Activity: Repeat the stretch of entries below from the line with "DFT results" through the line with "Zr3Co8Ni (Cm), neutral". Include both ends and add nothing.

(Stored items)
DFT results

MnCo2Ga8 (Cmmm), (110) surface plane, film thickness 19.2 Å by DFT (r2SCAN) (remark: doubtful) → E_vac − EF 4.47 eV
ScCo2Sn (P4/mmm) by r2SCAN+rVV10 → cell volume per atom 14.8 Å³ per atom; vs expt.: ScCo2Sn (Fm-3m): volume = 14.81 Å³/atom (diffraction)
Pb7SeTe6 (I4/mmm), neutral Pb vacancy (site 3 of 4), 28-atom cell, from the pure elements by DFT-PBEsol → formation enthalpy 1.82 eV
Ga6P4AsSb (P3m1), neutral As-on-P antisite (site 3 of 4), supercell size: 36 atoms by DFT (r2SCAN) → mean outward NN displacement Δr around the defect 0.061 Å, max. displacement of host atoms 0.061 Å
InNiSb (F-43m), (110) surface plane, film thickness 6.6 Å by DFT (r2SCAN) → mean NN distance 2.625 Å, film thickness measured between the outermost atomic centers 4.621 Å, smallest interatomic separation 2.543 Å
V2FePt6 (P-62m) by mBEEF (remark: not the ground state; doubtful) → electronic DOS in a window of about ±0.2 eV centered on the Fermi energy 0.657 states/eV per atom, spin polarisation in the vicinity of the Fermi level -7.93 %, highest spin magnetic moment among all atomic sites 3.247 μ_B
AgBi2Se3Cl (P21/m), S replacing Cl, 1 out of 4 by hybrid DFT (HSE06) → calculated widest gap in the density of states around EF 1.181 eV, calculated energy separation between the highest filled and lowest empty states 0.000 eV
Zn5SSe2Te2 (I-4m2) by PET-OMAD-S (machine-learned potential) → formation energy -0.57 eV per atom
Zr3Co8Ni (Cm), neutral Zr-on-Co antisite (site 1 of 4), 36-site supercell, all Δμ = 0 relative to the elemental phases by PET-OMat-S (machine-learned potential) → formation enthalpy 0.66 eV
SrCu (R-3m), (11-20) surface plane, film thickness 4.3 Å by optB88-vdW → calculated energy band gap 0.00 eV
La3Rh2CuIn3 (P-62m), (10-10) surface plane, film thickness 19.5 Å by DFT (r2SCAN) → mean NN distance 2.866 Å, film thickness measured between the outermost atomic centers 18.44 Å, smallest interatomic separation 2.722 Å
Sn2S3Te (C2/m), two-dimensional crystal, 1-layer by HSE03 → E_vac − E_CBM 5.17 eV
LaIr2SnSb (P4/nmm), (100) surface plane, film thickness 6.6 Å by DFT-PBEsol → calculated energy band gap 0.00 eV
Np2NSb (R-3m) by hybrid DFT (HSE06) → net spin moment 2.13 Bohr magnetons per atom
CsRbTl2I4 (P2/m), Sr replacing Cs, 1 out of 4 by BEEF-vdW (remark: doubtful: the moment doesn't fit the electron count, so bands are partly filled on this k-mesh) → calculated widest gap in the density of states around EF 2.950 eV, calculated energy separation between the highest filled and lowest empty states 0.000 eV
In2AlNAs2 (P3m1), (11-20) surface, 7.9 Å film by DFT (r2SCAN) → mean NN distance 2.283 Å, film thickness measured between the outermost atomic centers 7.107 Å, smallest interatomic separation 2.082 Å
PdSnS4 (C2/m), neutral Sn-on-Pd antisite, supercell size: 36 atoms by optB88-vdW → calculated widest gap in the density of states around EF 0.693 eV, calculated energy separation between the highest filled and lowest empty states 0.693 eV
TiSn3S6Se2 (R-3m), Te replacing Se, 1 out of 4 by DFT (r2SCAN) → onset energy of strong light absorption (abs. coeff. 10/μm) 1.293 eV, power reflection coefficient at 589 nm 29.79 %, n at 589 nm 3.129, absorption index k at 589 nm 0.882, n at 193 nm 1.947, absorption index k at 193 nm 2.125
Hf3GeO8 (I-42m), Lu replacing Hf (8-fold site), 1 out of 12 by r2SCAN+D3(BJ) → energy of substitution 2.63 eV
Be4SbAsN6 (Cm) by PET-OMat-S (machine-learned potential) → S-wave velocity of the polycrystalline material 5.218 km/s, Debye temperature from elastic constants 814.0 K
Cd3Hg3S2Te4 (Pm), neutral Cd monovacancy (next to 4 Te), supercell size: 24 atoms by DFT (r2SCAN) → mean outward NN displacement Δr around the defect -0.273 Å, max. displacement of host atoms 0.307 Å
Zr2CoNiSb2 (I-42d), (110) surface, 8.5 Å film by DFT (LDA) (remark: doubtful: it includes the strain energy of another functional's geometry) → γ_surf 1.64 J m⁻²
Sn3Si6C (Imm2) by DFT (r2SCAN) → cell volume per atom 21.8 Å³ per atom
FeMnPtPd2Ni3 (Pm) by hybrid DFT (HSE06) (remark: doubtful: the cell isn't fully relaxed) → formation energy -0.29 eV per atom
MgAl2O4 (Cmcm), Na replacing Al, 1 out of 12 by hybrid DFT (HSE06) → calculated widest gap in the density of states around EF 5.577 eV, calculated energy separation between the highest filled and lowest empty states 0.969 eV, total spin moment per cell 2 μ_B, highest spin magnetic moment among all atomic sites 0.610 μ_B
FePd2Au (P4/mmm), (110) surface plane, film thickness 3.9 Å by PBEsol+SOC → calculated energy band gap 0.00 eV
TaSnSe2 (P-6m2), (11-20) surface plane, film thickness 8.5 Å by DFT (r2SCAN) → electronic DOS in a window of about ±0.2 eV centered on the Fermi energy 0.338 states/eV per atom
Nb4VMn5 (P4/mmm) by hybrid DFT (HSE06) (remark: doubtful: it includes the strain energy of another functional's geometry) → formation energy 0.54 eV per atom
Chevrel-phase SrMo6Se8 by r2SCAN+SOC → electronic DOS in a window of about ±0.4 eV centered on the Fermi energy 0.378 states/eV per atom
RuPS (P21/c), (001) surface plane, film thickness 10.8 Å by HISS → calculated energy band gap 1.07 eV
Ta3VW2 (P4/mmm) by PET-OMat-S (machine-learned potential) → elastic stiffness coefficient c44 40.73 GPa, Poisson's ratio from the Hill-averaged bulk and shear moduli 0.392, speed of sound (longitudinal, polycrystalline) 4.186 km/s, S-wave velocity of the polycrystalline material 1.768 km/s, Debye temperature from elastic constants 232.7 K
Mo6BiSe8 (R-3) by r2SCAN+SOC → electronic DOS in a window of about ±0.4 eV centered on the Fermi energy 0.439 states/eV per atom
==
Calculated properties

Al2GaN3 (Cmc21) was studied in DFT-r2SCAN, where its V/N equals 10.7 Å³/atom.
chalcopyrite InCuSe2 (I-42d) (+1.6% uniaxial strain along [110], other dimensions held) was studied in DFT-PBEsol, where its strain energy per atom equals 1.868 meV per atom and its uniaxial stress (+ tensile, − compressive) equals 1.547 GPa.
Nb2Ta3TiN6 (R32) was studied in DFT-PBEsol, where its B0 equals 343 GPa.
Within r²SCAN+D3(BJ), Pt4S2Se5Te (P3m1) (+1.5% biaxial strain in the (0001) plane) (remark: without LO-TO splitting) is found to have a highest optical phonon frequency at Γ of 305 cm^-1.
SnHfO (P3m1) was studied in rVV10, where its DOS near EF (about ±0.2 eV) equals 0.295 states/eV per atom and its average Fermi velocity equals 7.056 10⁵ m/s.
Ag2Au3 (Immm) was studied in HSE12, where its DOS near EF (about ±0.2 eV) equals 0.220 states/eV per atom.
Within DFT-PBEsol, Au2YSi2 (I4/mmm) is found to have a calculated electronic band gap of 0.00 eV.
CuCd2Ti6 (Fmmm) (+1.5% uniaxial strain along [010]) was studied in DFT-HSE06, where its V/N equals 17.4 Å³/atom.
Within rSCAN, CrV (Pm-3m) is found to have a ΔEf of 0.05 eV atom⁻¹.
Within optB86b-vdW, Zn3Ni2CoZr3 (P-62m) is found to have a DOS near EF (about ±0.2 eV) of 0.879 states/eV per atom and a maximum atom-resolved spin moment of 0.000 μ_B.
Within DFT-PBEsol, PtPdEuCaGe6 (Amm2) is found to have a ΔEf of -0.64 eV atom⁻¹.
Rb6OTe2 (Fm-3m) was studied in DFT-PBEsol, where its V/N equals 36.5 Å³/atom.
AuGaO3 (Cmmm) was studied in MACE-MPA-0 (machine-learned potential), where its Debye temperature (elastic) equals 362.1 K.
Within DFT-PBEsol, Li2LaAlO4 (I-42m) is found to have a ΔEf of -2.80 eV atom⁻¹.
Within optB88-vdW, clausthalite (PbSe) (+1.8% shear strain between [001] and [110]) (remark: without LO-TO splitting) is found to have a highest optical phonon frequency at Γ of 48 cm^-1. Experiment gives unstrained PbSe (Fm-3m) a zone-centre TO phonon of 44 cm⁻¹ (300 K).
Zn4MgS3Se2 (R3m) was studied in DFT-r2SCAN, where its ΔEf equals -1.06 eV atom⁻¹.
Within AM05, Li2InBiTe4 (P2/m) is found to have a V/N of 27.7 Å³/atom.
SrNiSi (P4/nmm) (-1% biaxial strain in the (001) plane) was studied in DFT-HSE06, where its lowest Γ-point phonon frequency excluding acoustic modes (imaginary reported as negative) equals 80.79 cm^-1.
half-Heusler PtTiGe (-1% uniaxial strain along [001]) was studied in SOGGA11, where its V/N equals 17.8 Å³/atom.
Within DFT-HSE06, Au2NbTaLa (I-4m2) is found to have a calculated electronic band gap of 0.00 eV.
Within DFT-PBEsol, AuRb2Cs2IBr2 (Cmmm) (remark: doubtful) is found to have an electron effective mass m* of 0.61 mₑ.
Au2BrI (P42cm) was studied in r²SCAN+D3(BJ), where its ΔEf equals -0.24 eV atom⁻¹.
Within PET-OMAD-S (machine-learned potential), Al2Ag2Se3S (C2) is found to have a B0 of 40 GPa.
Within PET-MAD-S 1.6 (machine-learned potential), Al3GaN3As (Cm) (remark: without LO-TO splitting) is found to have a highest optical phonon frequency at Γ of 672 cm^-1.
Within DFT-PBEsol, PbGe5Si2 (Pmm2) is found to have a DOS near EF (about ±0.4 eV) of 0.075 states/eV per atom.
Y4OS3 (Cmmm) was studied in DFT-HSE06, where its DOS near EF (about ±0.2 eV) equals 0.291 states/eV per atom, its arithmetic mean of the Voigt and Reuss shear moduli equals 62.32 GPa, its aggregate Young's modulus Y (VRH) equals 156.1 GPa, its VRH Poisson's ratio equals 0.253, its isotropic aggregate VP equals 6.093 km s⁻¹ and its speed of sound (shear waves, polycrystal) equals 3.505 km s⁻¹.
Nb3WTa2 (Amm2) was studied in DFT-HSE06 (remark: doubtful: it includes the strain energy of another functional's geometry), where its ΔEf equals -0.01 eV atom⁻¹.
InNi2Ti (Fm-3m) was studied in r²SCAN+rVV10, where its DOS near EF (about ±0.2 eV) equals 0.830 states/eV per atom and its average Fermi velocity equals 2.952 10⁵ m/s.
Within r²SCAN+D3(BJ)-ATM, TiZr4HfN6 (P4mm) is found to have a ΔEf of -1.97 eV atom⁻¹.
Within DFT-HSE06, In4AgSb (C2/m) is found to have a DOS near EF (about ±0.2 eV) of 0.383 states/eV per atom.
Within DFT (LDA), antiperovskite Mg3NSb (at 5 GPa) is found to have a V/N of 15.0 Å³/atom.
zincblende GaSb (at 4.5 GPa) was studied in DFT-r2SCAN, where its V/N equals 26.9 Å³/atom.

Response below:
DFT results

MnCo2Ga8 (Cmmm), (110) surface plane, film thickness 19.2 Å by DFT (r2SCAN) (remark: doubtful) → E_vac − EF 4.47 eV
ScCo2Sn (P4/mmm) by r2SCAN+rVV10 → cell volume per atom 14.8 Å³ per atom; vs expt.: ScCo2Sn (Fm-3m): volume = 14.81 Å³/atom (diffraction)
Pb7SeTe6 (I4/mmm), neutral Pb vacancy (site 3 of 4), 28-atom cell, from the pure elements by DFT-PBEsol → formation enthalpy 1.82 eV
Ga6P4AsSb (P3m1), neutral As-on-P antisite (site 3 of 4), supercell size: 36 atoms by DFT (r2SCAN) → mean outward NN displacement Δr around the defect 0.061 Å, max. displacement of host atoms 0.061 Å
InNiSb (F-43m), (110) surface plane, film thickness 6.6 Å by DFT (r2SCAN) → mean NN distance 2.625 Å, film thickness measured between the outermost atomic centers 4.621 Å, smallest interatomic separation 2.543 Å
V2FePt6 (P-62m) by mBEEF (remark: not the ground state; doubtful) → electronic DOS in a window of about ±0.2 eV centered on the Fermi energy 0.657 states/eV per atom, spin polarisation in the vicinity of the Fermi level -7.93 %, highest spin magnetic moment among all atomic sites 3.247 μ_B
AgBi2Se3Cl (P21/m), S replacing Cl, 1 out of 4 by hybrid DFT (HSE06) → calculated widest gap in the density of states around EF 1.181 eV, calculated energy separation between the highest filled and lowest empty states 0.000 eV
Zn5SSe2Te2 (I-4m2) by PET-OMAD-S (machine-learned potential) → formation energy -0.57 eV per atom
Zr3Co8Ni (Cm), neutral Zr-on-Co antisite (site 1 of 4), 36-site supercell, all Δμ = 0 relative to the elemental phases by PET-OMat-S (machine-learned potential) → formation enthalpy 0.66 eV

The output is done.